**Activity**
According to the message on DCTs and FFTs in GSL, of what are the mixed radix FFTs in GSL a reimplementation?

**Text block**
╭──

Date: Mon, 15 May 2006 20:24:36 +0100

Dimitris Papavasiliou writes:
 > I needed to perform a 2D DCT for image processing and since speed wasn't 
 > such an absolutely critical issue (although welcome of course) I thought 
 > I'd implement it using GSL instead of FFTW.  In the spirit of unifying 
 > all our numerical needs (which the GSL seems to be serving well enough) 
 > under a common interface I thought I'd implement this as a GSL package 
 > as well which might later be incorporated into GSL itself.
 > 
 > Until now I have basically only radix2 DCTs (type II and inverse which 
 > is essentially type III) implemented for one and two dimensions.  I also 
 > created a couple of wrappers for the FFT functions that work with 
 > vectors and matrices.

Hello,

Thanks for your message.  

The Mixed radix FFTs in GSL are a reimplementation of FFTPACK. The DCT
and DST from FFTPACK were not implemented though due to lack of
resources.  From my point of view, that would be the first priority to
add to the existing ffts.

 > b) Is there a reason why there are no vector/matrix interfaces to the 
 > fft functions (in constrast to the wavelets routines)?

The normal GSL convention is that we don't duplicate array and vector
functions as the vector functions are just a wrapper with v->data,
v->stride, v->size arguments.  Some functions do have these, but it's
historical.  A vector wrapper could be useful if people want that, but
I'd like to keep it out of gsl itself as it means there are twice as
many functions to maintain and test.

 > c) Is there a reason why there are no two-dimensional fft routines?  For 
 > real data there would be the problem of computing them in-place I 
 > suppose but for complex data computation is pretty simple using 
 > row-column decomposition.

╰──

**Data shown**
╭──

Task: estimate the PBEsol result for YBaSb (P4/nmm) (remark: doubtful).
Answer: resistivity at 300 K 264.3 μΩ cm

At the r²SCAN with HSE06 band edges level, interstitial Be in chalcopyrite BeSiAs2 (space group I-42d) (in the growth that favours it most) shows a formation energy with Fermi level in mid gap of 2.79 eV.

╰──
╭──

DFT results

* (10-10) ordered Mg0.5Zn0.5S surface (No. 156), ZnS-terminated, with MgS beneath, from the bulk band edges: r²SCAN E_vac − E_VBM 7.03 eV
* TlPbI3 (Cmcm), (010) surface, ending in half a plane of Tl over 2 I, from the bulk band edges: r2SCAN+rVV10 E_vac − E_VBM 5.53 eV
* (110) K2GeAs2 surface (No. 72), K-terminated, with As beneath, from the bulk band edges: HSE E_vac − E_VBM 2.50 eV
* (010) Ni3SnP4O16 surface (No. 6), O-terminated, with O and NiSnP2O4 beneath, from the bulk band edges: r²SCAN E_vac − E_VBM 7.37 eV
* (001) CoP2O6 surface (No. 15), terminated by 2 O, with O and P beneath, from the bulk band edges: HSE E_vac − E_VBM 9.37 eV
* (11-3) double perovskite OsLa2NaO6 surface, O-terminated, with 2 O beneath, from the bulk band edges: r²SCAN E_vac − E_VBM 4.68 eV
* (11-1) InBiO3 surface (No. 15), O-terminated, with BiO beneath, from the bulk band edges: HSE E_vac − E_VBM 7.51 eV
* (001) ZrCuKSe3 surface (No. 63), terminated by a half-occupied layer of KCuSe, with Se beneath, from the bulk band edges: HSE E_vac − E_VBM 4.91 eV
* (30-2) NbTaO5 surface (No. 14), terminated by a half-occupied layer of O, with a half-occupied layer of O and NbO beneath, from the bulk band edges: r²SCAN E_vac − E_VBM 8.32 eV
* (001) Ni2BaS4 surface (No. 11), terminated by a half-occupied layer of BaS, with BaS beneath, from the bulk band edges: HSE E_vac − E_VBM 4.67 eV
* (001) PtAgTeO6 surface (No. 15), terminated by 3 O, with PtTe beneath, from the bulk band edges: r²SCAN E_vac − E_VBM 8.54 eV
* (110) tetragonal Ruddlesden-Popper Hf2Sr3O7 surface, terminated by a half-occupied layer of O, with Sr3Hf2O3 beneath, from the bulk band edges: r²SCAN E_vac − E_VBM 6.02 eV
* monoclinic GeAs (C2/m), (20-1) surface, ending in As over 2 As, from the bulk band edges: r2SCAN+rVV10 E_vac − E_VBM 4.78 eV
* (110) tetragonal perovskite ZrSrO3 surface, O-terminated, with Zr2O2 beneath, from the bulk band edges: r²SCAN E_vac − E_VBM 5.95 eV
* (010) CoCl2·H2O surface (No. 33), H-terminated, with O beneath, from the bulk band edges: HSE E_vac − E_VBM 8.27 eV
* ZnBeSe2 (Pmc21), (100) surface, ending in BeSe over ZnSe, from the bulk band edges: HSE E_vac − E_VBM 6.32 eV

╰──

**Exercise response**
FFTPACK